The Delhi Metro Rail Corporation has had to socialize the population of Delhi to use the Metro, because subways are a technology that originated in the West during the Industrial Revolution and can only be adapted so much to Indian culture and conditions. Announcements piped over the station intercoms in Hindi and English (the Delhi Metro is totally bilingual) remind passengers boarding the train to allow other passengers to disembark first. Posters in the stations masquerade as fun trivia but really take part in the socialization as well: “Did you know? 95% of all passengers cooperate with CISF [Central Industrial Security Force] personnel during security checks.” I have a strong suspicion that this is part of the proverbial 40% of statistics that are made up.

The socialization has worked to some extent, but still not everybody follows the instructions for the security checks and it is common for passengers to shove into a coach while others are trying to disembark.
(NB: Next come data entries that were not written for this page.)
{"compound": "LuTiFeCo", "space_group": "F-43m", "method": "r²SCAN", "formation energy from the elements [eV/atom]": -0.04}
{"compound": "Ti4NbMoAl2 intermetallic", "space_group": "I4/mmm", "method": "r²SCAN", "formation energy from the elements [eV/atom]": -0.29}
{"compound": "SrCrAs", "space_group": "P63/mmc", "method": "r²SCAN", "formation energy from the elements [eV/atom]": -0.69}
{"compound": "LiAlSi2O6", "space_group": "C222", "method": "r2SCAN+rVV10", "formation energy from the elements [eV/atom]": -3.05, "measured": "LiAlSi2O6 (α spodumene, C2/c): formation enthalpy = -3.166 eV/atom (298 K)"}
{"compound": "TiCr2H6 (titanium chromium hydride)", "space_group": "Immm", "method": "r²SCAN", "formation energy from the elements [eV/atom]": -0.18}
{"compound": "Rb2TaSbO6", "space_group": "Fm-3m", "method": "r²SCAN", "formation energy from the elements [eV/atom]": -2.24}
{"compound": "Lu2YHfN4 (lutetium yttrium hafnium nitride)", "space_group": "P4/mmm", "method": "r²SCAN", "formation energy from the elements [eV/atom]": -2.01}
{"compound": "LiScBr4 (lithium scandium bromide)", "space_group": "P2", "method": "r2SCAN+rVV10", "formation energy from the elements [eV/atom]": -1.86}
{"compound": "PaO2H", "space_group": "Fm-3m", "method": "r²SCAN", "formation energy from the elements [eV/atom]": -2.71}
{"compound": "TaRe2P2", "space_group": "P63/mmc", "method": "GGA-PBE", "formation energy from the elements [eV/atom]": -0.43}
{"compound": "Ra2RuH6 (radium ruthenium hydride)", "space_group": "Fm-3m", "method": "r²SCAN", "formation energy from the elements [eV/atom]": -0.59}
{"compound": "LiNiVF7 (lithium nickel vanadium fluoride)", "space_group": "C2", "method": "r2SCAN+U", "formation energy from the elements [eV/atom]": -2.85}
{"compound": "Y2Ta3Si2B2", "space_group": "P21/c", "method": "GGA-PBE", "formation energy from the elements [eV/atom]": -0.54}
{"compound": "CuCdO2 (copper cadmium oxide)", "space_group": "C2", "method": "r²SCAN", "formation energy from the elements [eV/atom]": -0.92}
{"compound": "Cs3AsBr3Cl3", "space_group": "R3c", "method": "r2SCAN+rVV10", "formation energy from the elements [eV/atom]": -1.60}
{"compound": "ordered Sr0.8Ca0.2O", "space_group": "I4/m", "method": "HSEsol", "formation energy from the elements [eV/atom]": -2.89}
{"compound": "FrSrSb (francium strontium antimonide)", "space_group": "P4/nmm", "method": "r2SCAN+rVV10", "formation energy from the elements [eV/atom]": -0.97}
{"compound": "La2NiO4", "space_group": "Cmce", "method": "r2SCAN+U", "formation energy from the elements [eV/atom]": -3.04}
{"compound": "Hf2MnIr intermetallic", "space_group": "P4/mmm", "method": "r²SCAN", "formation energy from the elements [eV/atom]": -0.58}
{"compound": "C1b MnPtSb", "method": "r²SCAN", "formation energy from the elements [eV/atom]": -0.61}
{"compound": "LiScSe2", "space_group": "I-42d", "method": "r²SCAN", "formation energy from the elements [eV/atom]": -1.64}
{"compound": "LiMn3N (lithium manganese nitride)", "space_group": "Pm-3m", "method": "r²SCAN", "formation energy from the elements [eV/atom]": -0.27}
{"compound": "Be4Cl3F5", "space_group": "P1", "method": "r²SCAN", "formation energy from the elements [eV/atom]": -2.78}
{"compound": "Cs9Mn5F24 (cesium manganese fluoride)", "space_group": "P4/mmm", "method": "r2SCAN+U", "formation energy from the elements [eV/atom]": -2.98}
{"compound": "YMgNiAl3 intermetallic", "space_group": "Cmcm", "method": "GGA-PBE", "formation energy from the elements [eV/atom]": -0.51}
{"compound": "P4S4", "space_group": "R3m", "method": "r2SCAN+D4", "formation energy from the elements [eV/atom]": -0.12, "measured": "P4S4 (phase not stated): formation enthalpy = -170.5 kJ/mol (298 K)"}
{"compound": "CoF4", "space_group": "I41/a", "method": "r2SCAN+U", "formation energy from the elements [eV/atom]": -1.69}
{"compound": "PbSe", "space_group": "P63/mmc", "method": "r2SCAN+rVV10", "formation energy from the elements [eV/atom]": -0.62, "measured": "PbSe (cubic, Fm-3m): formation enthalpy = -100 kJ/mol (298 K)"}
{"compound": "SmZn3N3 (samarium zinc nitride)", "space_group": "R3m", "method": "r²SCAN", "formation energy from the elements [eV/atom]": -0.54}
{"compound": "KNbO2 (potassium niobium oxide)", "space_group": "P63/mmc", "method": "r2SCAN+rVV10", "formation energy from the elements [eV/atom]": -2.39}
{"compound": "Cu13Ti5Te11Se5", "space_group": "P1", "method": "r2SCAN+rVV10", "formation energy from the elements [eV/atom]": -0.47}
{"compound": "K5Ag3F12 (potassium silver fluoride)", "space_group": "C2/m", "method": "r²SCAN", "formation energy from the elements [eV/atom]": -2.17}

Getting onto a train can be challenging, and getting off equally so, as you have to shove past passengers who are not getting off at the same station as you. For the most part, though, other passengers are courteous, asking you to make side if they are getting of before you, or helping to eject you from the train when you have reached your stop.

Fares on the Delhi Metro generally range from Rs. 9 to Rs. 21, which in US currency is 15¢ to 35¢. Most of the passengers I have seen on the trains appear to be businesspeople, students, or government servants, although tickets are cheap enough that working-class people can afford to ride too. In recent years, there has been plenty of infrastructural development in the Delhi area that has been for the privileged classes only, such as shopping malls where the guards at the doors are instructed to turn away anybody who appears working-class. The Delhi Metro, on the other hand, is for the aam aadmi (common people).

A later addition to the Delhi Metro system is the Airport Express Line; it opened in 2013. It runs from the suburb of Dwarka to New Delhi Railway Station in just 25 minutes. Unlike the main lines, the airport line is almost never crowded, and I have gotten a seat every time I have ridden on it. (On the main line, I almost never get a seat.) This speed and convenience comes at a higher ticket price: Rs. 90 or $1.50 for a one-way trip. This hasn’t stopped commuters who live in the suburbs from using the express line, in addition to the jet-setters for whom the line was ostensibly built.

I can’t help but be enamored by the Delhi Metro. It makes getting around the city so much easier. New Delhi was inaugurated 69 years before the Delhi Metro opened, and the history of civilization in the area goes back at least three thousand years before that. But for me, Delhi wouldn’t be Delhi without the Metro.